▶ ABOUT THIS TASK
Every line from the one containing "0.537 states/eV per atom" to the one containing "0.359 states/eV per atom" in the records below, both included, must be set down exactly, and no other line.

# # # #

Computed values

Within r²SCAN+rVV10, the (100) surface of W2Ga5 in P4/mbm (4.5 Å film) (remark: doubtful: it includes the strain energy of another functional's geometry) is found to have a specific surface energy of 1.68 J m-2. Th2S3-type O3Ti2 in Pnma, orthorhombic was studied in GGA-PBEsol, where its mean atomic volume equals 8.9 Å3/atom. Experiment gives O3Ti2 (R-3c) a volume of 10.53 Å³/atom (diffraction). The (0 0 1) facet of clausthalite (PbSe) (18.5 Å film) was studied in PET-OMat-S (machine-learned potential), where its specific surface energy equals 0.15 J m-2. Within r²SCAN+D4, a sheet of In3TeSeS in Cm (2 layers) is found to have an electron affinity χ of 4.32 eV. A neutral Y-on-Sc antisite (site 1 of 2) in InN4Sc2Y in R3m, rhombohedral (32-atom cell) was studied in DFT-LDA, where its calculated largest energy gap near the Fermi level equals 0.602 eV and its calculated HOMO-LUMO gap equals 0.602 eV. Within r²SCAN+rVV10, the Co3Si (0001) surface in P6_3/mmc, hexagonal (3.9 Å film) is found to have a specific surface energy of 2.70 J m-2. Within LAK, a neutral Se-on-S antisite (site 1 of 2) in Cd5S2SeTe2 in Cm, monoclinic (30-atom cell, from the pure elements) (remark: doubtful: it includes the strain energy of another functional's geometry) is found to have a formation energy E_f of 0.23 eV. the NaCl-type HRb (1 1 0) surface (12.6 Å film) was studied in PBE+D4, where its IP equals 3.11 eV. Within r²SCAN, F3KRb2 in C2/c, monoclinic (remark: doubtful) is found to have a hole effective mass m_h* harmonically averaged over directions of 4.692 m_0. Within PBE0@PBE, a sheet of InGaSe2 in Cm (1 layer) (remark: doubtful) is found to have an IP of 6.68 eV. the Li2N2Sn (10-11) surface in P-3m1, trigonal (10.0 Å film) was studied in GGA-PBEsol, where its calculated E_g (direct) equals 0.790 eV. A Si atom occupying a N lattice site in NNb in I4_1md, tetragonal (1 in 18) was studied in GGA-PBE, where its lattice constant a equals 2.936 angstrom, its unit-cell edge length c equals 10.45 angstrom, its average distance from the dopant site to its 6 nearest neighbors equals 2.384 angstrom and its change in cell volume per atom equals 2.983 %. Within HSE, a Fe atom occupying a Zn lattice site in wurtzite SeZn (under +2% of biaxial strain in the (0001) plane, 12.5% Fe) is found to have a calculated HOMO-LUMO gap of 2.097 eV, a net spin magnetic moment per cell of 4 μB and a largest local spin magnetic moment μ_spin of 3.566 μB. AlAs3Ga3Sb in Cm, monoclinic was studied in rSCAN, where its calculated band-gap energy equals 0.81 eV. Within PBE+D3(BJ), PtS2 in P-3m1, trigonal is found to have a mean atomic volume of 17.3 Å3/atom. Experiment gives it a volume of 18.26 Å³/atom (diffraction). the O3Sc2 (0001) surface in R-3c, rhombohedral (9.4 Å film) was studied in GGA-PBEsol, where its IP equals 8.09 eV. the Al2As5Ga2In (0 1 0) surface in Cm, monoclinic (6.2 Å film) was studied in GGA-PBE, where its specific surface energy equals 0.63 J m-2. A neutral Si vacancy in ordered Ge0.5Si0.5O2 in Pc, monoclinic (24-atom cell) was studied in HSE06@PBE, where its calculated HOMO-LUMO gap equals 2.606 eV, its net spin magnetic moment per cell equals 4 μB and its largest local spin magnetic moment μ_spin equals 0.591 μB. ordered Al0.5Ga0.5Cl3 in C2, monoclinic was studied in DFT-LDA, where its hole effective mass m_h* harmonically averaged over directions equals 1.418 m_0 and its E_mix (ref. AlCl3 and GaCl3, both C2/m) equals 0.491 meV/atom. Within r²SCAN, a (010) surface slab of NaO2 (about 8 Å thick, with N for the outermost O) is found to have a work function of 4.16 eV. ScInAl2N4 in Pm was studied in GGA-PBE (remark: doubtful), where its hole effective mass m_h* harmonically averaged over directions equals 0.726 m_0. A (10-10) surface slab of Fe2Ni (about 10 Å thick ({211} on the underlying cubic axes), with Al for the outermost Fe) was studied in DFT-LDA, where its density of states N(E) averaged over approximately E_F ± 0.2 eV equals 1.045 states/eV per atom, its spin polarisation near the Fermi level equals -34.55 % and its largest local spin magnetic moment μ_spin equals 2.151 μB. Within PBE+D3(BJ), an atomically thin sheet of Hf3S4Se4Zr in Pm, monoclinic (2 layers) is found to have a cleavage energy E_cl of 0.43 J m-2. In5As4Sb in R3m was studied in GGA-PBEsol, where its enthalpy of formation equals -0.16 eV/atom. Within r²SCAN, BiLaO6Ti2 in R32, rhombohedral is found to have a density of states N(E) averaged over approximately E_F ± 0.4 eV of 0.461 states/eV per atom. Within PBE+D3(BJ), a sheet of As2Te3 in C2/m (4 layers) (remark: doubtful) is found to have a hole effective mass m_h* harmonically averaged over directions of 0.697 m_0. the Al2O3 (11-20) surface in R-3, rhombohedral (4.8 Å film) was studied in SevenNet-l3i5 (machine-learned potential), where its specific surface energy equals 1.33 J m-2. As measured, Al2O3 (phase not stated) has a mean surface energy of 0.9 J/m². A neutral Mo vacancy (site 1 of 2) in Mo3NbS8 in P-6m2, hexagonal (36-atom cell) was studied in DFT-LDA (remark: doubtful), where its density of states N(E) averaged over approximately E_F ± 0.4 eV equals 0.414 states/eV per atom. A neutral W-on-Ta antisite in TaNbWC3 in I4mm (30-atom cell) was studied in GGA-PBEsol, where its density of states N(E) averaged over approximately E_F ± 0.4 eV equals 0.380 states/eV per atom. the PdPtSi2 (0 0 1) surface in P2_1/m, monoclinic (18.2 Å film) was studied in r²SCAN, where its work function equals 4.78 eV. the Ba2F3H (11-20) surface in R3m, rhombohedral (6.6 Å film) was studied in PBE+D3(BJ) (remark: doubtful: it includes the strain energy of another functional's geometry), where its specific surface energy equals 0.62 J m-2. Within HSE, a (001) film of MgO (about 8 Å thick) is found to have a calculated E_g (direct) of 4.960 eV.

Computed values

formula, space group, case, functional, result
Sr2MgPd4Si3, No. 115, "neutral antisite Mg on the Si sublattice (5-fold site), supercell of 40 atoms", MS0, electronic density of states near the Fermi level (within about 0.4 eV) 0.473 states/eV per atom
Ir4Ag2Rh, No. 63, -, rev-vdW-DF2, electronic density of states near the Fermi level (within about 0.4 eV) 1.067 states/eV per atom
Cr23C6, No. 225, "Sc-for-Cr substitution (12-fold site), on 1 of 23 sublattice sites", r2SCAN+rVV10, electronic density of states near the Fermi level (within about 0.4 eV) 0.795 states/eV per atom
HfNb11Mn8Ru4, No. 139, -, HSEsol, electronic density of states near the Fermi level (within about 0.4 eV) 0.342 states/eV per atom
SrCu2Al3, No. 63, "Si-for-Al substitution (7-fold site), on 1 of 12 sublattice sites", HSEsol, electronic density of states near the Fermi level (within about 0.4 eV) 0.170 states/eV per atom
Ta8Pt, No. 139, "neutral vacancy on the Ta sublattice (14-fold site), supercell of 27 atoms", DFT (r2SCAN), electronic density of states near the Fermi level (within about 0.4 eV) 0.787 states/eV per atom
SrNb7O9, No. 123, "neutral vacancy on the O sublattice (site 2 of 4), supercell of 34 atoms", optB88-vdW, electronic density of states near the Fermi level (within about 0.4 eV) 0.341 states/eV per atom
V3CoNi2Si3, No. 156, "neutral vacancy on the Ni sublattice (next to 1 Si and 7 V), supercell of 36 atoms", DFT (r2SCAN), electronic density of states near the Fermi level (within about 0.4 eV) 0.624 states/eV per atom; spin polarization around the Fermi energy -6.48 %; net spin magnetisation per cell 9.712 μ_B; highest spin magnetic moment among all atomic sites 1.687 μ_B
YNb2Fe2, No. 139, "neutral antisite Nb on the Fe sublattice, supercell of 25 atoms", HISS, electronic density of states near the Fermi level (within about 0.4 eV) 0.558 states/eV per atom
1T-zirconium ditelluride, -, "Ba-for-Zr substitution, on 1 of 9 sublattice sites", HISS+SOC, electronic density of states near the Fermi level (within about 0.4 eV) 0.229 states/eV per atom
FeNiTe, -, "Mn-for-Fe substitution in a sheet, on 1 of 8 sublattice sites", DFT (r2SCAN), electronic density of states near the Fermi level (within about 0.4 eV) 0.622 states/eV per atom; spin polarization around the Fermi energy -14.23 %; highest spin magnetic moment among all atomic sites 3.639 μ_B
Y8As4P3S, No. 166, "neutral vacancy on the Y sublattice (next to 3 As, 2 P and 1 S), supercell of 32 atoms", HSEsol, electronic density of states near the Fermi level (within about 0.4 eV) 0.170 states/eV per atom
SrPd2Al, P63/mmc, -, DFT (PBEsol), electronic density of states near the Fermi level (within about 0.4 eV) 0.442 states/eV per atom
Al8C3N4, No. 166, "Cl-for-C substitution (4-fold site), on 1 of 12 sublattice sites", DFT (PBEsol), electronic density of states near the Fermi level (within about 0.4 eV) 0.101 states/eV per atom
Fe2PtPdNi4, No. 123, "neutral antisite Fe on the Pd sublattice, supercell of 32 atoms", DFT (r2SCAN), electronic density of states near the Fermi level (within about 0.4 eV) 0.609 states/eV per atom; spin polarization around the Fermi energy -57.94 %; net spin magnetisation per cell 44.03 μ_B; highest spin magnetic moment among all atomic sites 3.354 μ_B
In2GeSTe2, P3m1, "neutral Te vacancy (next to 6 In), 24-atom cell", DFT (r2SCAN), electronic density of states near the Fermi level (within about 0.4 eV) 0.280 states/eV per atom
NiAs-type palladium monotelluride, -, "Hf-for-Pd substitution, on 1 of 16 sublattice sites", r2SCAN+SOC, electronic density of states near the Fermi level (within about 0.4 eV) 0.537 states/eV per atom
Zr3Fe, Cmcm, "Mn substituting for Fe, 1 in 6", hybrid DFT (HSE06), electronic density of states near the Fermi level (within about 0.4 eV) 0.882 states/eV per atom
TiNi (nickel titanium), No. 71, -, DFT (PBEsol), electronic density of states near the Fermi level (within about 0.4 eV) 1.082 states/eV per atom
Hf3Si2, No. 127, "Bi-for-Si substitution, on 1 of 12 sublattice sites", DFT (r2SCAN), electronic density of states near the Fermi level (within about 0.4 eV) 0.585 states/eV per atom
V4CrFe3, P4/mmm, -, DFT (LDA), electronic density of states near the Fermi level (within about 0.4 eV) 1.256 states/eV per atom; spin polarization around the Fermi energy 21.22 %; highest spin magnetic moment among all atomic sites 0.742 μ_B
BaAu6Si8, No. 148, "Ga-for-Si substitution (6-fold site), on 1 of 16 sublattice sites", MS-B86bl, electronic density of states near the Fermi level (within about 0.4 eV) 0.359 states/eV per atom
Sr3Au4Cu2, No. 12, "neutral vacancy on the Cu sublattice, supercell of 27 atoms", DFT (LDA), electronic density of states near the Fermi level (within about 0.4 eV) 0.383 states/eV per atom
TiTaSn4, No. 140, "Hf-for-Ti substitution, on 1 of 4 sublattice sites", hybrid DFT (HSE06), electronic density of states near the Fermi level (within about 0.4 eV) 0.426 states/eV per atom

# # # #

▶ ANSWER SPACE
NiAs-type palladium monotelluride, -, "Hf-for-Pd substitution, on 1 of 16 sublattice sites", r2SCAN+SOC, electronic density of states near the Fermi level (within about 0.4 eV) 0.537 states/eV per atom
Zr3Fe, Cmcm, "Mn substituting for Fe, 1 in 6", hybrid DFT (HSE06), electronic density of states near the Fermi level (within about 0.4 eV) 0.882 states/eV per atom
TiNi (nickel titanium), No. 71, -, DFT (PBEsol), electronic density of states near the Fermi level (within about 0.4 eV) 1.082 states/eV per atom
Hf3Si2, No. 127, "Bi-for-Si substitution, on 1 of 12 sublattice sites", DFT (r2SCAN), electronic density of states near the Fermi level (within about 0.4 eV) 0.585 states/eV per atom
V4CrFe3, P4/mmm, -, DFT (LDA), electronic density of states near the Fermi level (within about 0.4 eV) 1.256 states/eV per atom; spin polarization around the Fermi energy 21.22 %; highest spin magnetic moment among all atomic sites 0.742 μ_B
BaAu6Si8, No. 148, "Ga-for-Si substitution (6-fold site), on 1 of 16 sublattice sites", MS-B86bl, electronic density of states near the Fermi level (within about 0.4 eV) 0.359 states/eV per atom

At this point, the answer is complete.